As massive data acquisition and storage becomes increasingly aﬀordable, a wide variety of enterprises are employing statisticians to engage in sophisticated data analysis. The arrival of MAD (Magnetic, Agile, Deep) data analysis is a radical departure from traditional Enterprise Data Warehouses and Business Intelligence with profound consequences.
Standard business practices for large-scale data analysis is based on the notion of an “Enterprise Data Warehouse” (EDW) queried by “Business Intelligence” (BI) software. BI tools produce reports and interactive interfaces that summarize data via basic aggregation functions (e.g., counts and averages) over various hierarchical breakdowns of the data.
Traditionally, a carefully designed EDW is considered to have a central role in good IT practice. The design and evolution of a comprehensive EDW schema serves as the rallying point for disciplined data integration within a large enterprise, rationalizing the outputs and representations of all business processes. The resulting database serves as the repository of record for critical business functions.
The conceptual and computational centrality of the EDW makes it a mission-critical, expensive resource, used for serving data intensive reports targeted at executive decision-makers. It is traditionally controlled by a dedicated IT staﬀ that, not only maintains the system, but jealously controls access to ensure that executives can rely on a high quality of service. While EDW is still valid, a number of factors are pushing towards a very diﬀerent philosophy for large-scale data management in the enterprise.
First, storage is now so cheap that small subgroups within an enterprise can develop an isolated database of astonishing scale within their discretionary budget. The world’s largest data warehouse from just over a decade ago can be stored on less than 20 commodity disks priced at under $100 today.
Meanwhile, the number of massive-scale data sources in an enterprise has grown remarkably: massive databases arise today even from single sources like clickstreams, software logs, email and discussion forum archives, etc. Finally, the value of data analysis has entered common culture, with numerous companies showing how sophisticated data analysis leads to cost savings and even direct revenue. The end result of these opportunities is a grassroots move to collect and leverage data in multiple organizational units.
While this has many beneﬁts in fostering eﬃciency and data-driven culture, it adds to the force of data decentralization that data warehousing is supposed to combat.

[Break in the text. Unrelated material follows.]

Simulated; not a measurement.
{"formula": "NbP2S8", "space_group": "P-4n2", "property": "relaxed structure and formation energy", "method": {"name": "r²SCAN", "program": "dft", "known_error": "On compounds other than oxides and halides in our tests, it missed measured formation enthalpies by 0.06 eV per atom and volumes by 1.6% on average. Its competing phases and elements may have used one too. Put on one zero, their energies agreed within 0.13 meV per atom in nine of ten, but about one magnetic run in fifty ended in another state."}, "notes": ["A learned potential took the relaxation's first steps, and DFT finished it. No distortion of lower symmetry was looked for, except any that an order of spins or orbitals brings, so the crystal may be unstable against one.", "The hull is built from a list of measured and predicted phases of these elements, in the same method. Most of those were relaxed by a learned potential and then loosely by DFT, which in a few left the potential's cell as it was.", "In our tests the cohesive energies of 22 transition metals missed by 0.4 eV per atom on average, and a compound carries its elements' errors in proportion.", "A label such as S1 counts that element's sites, in the structure's order.", "The formation energy is relative to bcc Nb, black P (measured enthalpies usually start from red P or else from white P, which lies higher) and orthorhombic S₈.", "The gap in r²SCAN is typically 20 to 30% too narrow, by our tests."], "caution": "Some of these results are doubtful; see the notes after them.", "values": {"formation_energy_eV_per_atom": -0.535, "energy_above_hull_meV_per_atom": 0, "cohesive_energy_eV_per_atom": 3.88, "band_gap_eV": 1.78, "gap_is_direct": false, "least_direct_gap_eV": 1.81, "density_g_per_cm3": 2.44, "volume_Å3_per_atom": 25.45, "magnetic_order": "none", "dimensions_of_bonding": 3, "is_polar": false, "nearest_neighbours_Å": {"P–S": 1.98, "S–S": 2.01, "Nb–S": 2.5}, "neighbours": {"Nb": "8 S at 2.50 to 2.71 Å and 1 Nb at 2.86 Å", "P": "4 S at 1.98 to 2.13 Å", "S1": "1 P at 2.00 Å and 1 Nb at 2.62 Å (P–S–Nb 88°)", "S2": "2 P at 2.12 and 2.13 Å (108° apart)", "S3": "1 S at 2.01 Å and 2 Nb at 2.50 and 2.51 Å", "S4": "1 P at 1.98 Å and 1 Nb at 2.71 Å (P–S–Nb 86°)"}, "lowest_mixture_of_other_formulas": [{"formula": "NbPS6", "space_group": "I4_1/acd", "share_of_atoms": 0.727, "formation_energy_eV_per_atom": -0.629, "structure_is_by_analogy": true}, {"formula": "P4S9", "space_group": "P2_1/c", "share_of_atoms": 0.148, "formation_energy_eV_per_atom": -0.225, "structure_is_from": "the Materials Project"}, {"formula": "P4S7", "space_group": "P2_1/c", "share_of_atoms": 0.125, "formation_energy_eV_per_atom": -0.229, "structure_is_from": "the Materials Project"}], "energy_above_that_mixture_meV_per_atom": -16}, "measured": ["Measured at an unlisted temperature: a = 12.048 Å and c = 7.207 Å (Evain et al., Materials Research Bulletin 19, 41, 1984; COD 1536801). The relaxed volume is 7.0% larger. In the measured cell, the relaxed fractional coordinates put every atom within 0.09 Å of its measured place.", "Measured: volume 23.78 Å³/atom (diffraction)."], "structure": {"cell": {"a": 12.155, "c": 7.579}, "sites": [["Nb", "4f", 0.0832, 0.4168, 0.25], ["P", "8i", 0.075, 0.1737, 0.0746], ["S", "8i", 0.0095, 0.7762, 0.2863], ["S", "8i", 0.0214, 0.8537, 0.8456], ["S", "8i", 0.0582, 0.5591, 0.4868], ["S", "8i", 0.1843, 0.2874, 0.0089]], "relaxed_in": "r²SCAN", "before_relaxation": {"source": "a measured one from the Crystallography Open Database", "space_group": "P-4n2", "cell": {"a": 12.048, "c": 7.207}, "sites": [["Nb", "4f", 0.084, 0.416, 0.25], ["P", "8i", 0.0753, 0.1724, 0.0743], ["S", "8i", 0.0119, 0.7758, 0.2935], ["S", "8i", 0.0202, 0.8552, 0.8342], ["S", "8i", 0.0588, 0.5594, 0.4983], ["S", "8i", 0.1868, 0.2856, 0.0033]]}}, "notes_on_the_results": {"notes": ["Its formula gives only the ratio of its atoms. Judged by their distances, some form P4S12 groups.", "Its volume ends 7% larger than in the measured structure from which it began, which is beyond the usual error.", "Through its 8 S, Nb shares a face with 1 Nb, and edges with 2 P. Through its 4 S, P shares an edge with 1 Nb, and corners with 2 P (P–S–P 108°).", "Another structure of this formula, a measured one (COD 1534698) in space group Cmce, lies 2 meV per atom above the crystal, which counts as a tie, and its volume is about 10% larger.", "The relaxed crystal is itself among the listed phases, one from the Materials Project, and the Materials Project or the COD lists a sample in its space group.", "No moments survive from a start with parallel spins.", "The band gap is indirect, from Z to A. The least direct gap lies at A."]}, "run_times": {"relaxation_and_ground_state": ["The learned potential PET-MAD, first guess at the structure, which DFT may not use (44 atoms): 12 s on 4 vCPUs (Intel Xeon).", "r²SCAN single point (44 atoms, 8 k-points, spin-polarised): 69 s on 4 vCPUs (AMD EPYC).", "r²SCAN single point (44 atoms, 45 k-points): 18 s on 16 vCPUs (AMD EPYC).", "r²SCAN relaxation (44 atoms, 8 k-points, 6 steps): 20 s on 16 vCPUs (AMD EPYC).", "r²SCAN single point with band energies, 3 runs (44 atoms, 8 k-points): from 16 s (bands at 5 k-points) to 39 s (bands at 15 k-points) on 16 vCPUs (AMD EPYC), summing to 93 s.", "Together these used 40 vCPU-minutes."]}}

In this changed climate of widespread, large-scale data collection, there is a premium on what its called MAD analysis skills. The acronym arises from three aspects of the new environment:
Magnetic: Traditional EDW approaches “repel” new data sources, discouraging their incorporation until they are carefully cleansed and integrated. Given the ubiquity of data in modern organizations, a data ware-house can keep pace today only by being “magnetic”: attracting all the data sources that crop up within an organization regardless of data quality niceties.
Agile: Data Warehousing orthodoxy is based on longrange, careful design and planning. Given growing numbers of data sources and increasingly sophisticated and mission-critical data analyses, a modern warehouse must instead allow analysts to easily ingest, digest, produce and adapt data at a rapid pace. This requires a database whose physical and logical contents can be in continuous rapid evolution.
Deep: Modern data analyses involve increasingly sophisticated statistical methods that go well beyond the rollups and drilldowns of traditional BI. Moreover, analysts often need to see both the forest and the trees inrunning these algorithms – they want to study enormous datasets without resorting to samples and extracts. The modern data warehouse should serve both as a deep data repository and as a sophisticated algorithmic runtime engine. As noted by Varian, there is a growing premium on analysts with MAD skills in data analysis. These are often highly trained statisticians, who may have strong software skills but would typically rather focus on deep data analysis than database management. They need to be complemented by MAD approaches to data warehouse design and database system infrastructure. These goals raise interesting challenges that are diﬀerent than the traditional focus in the data warehousing research and industry.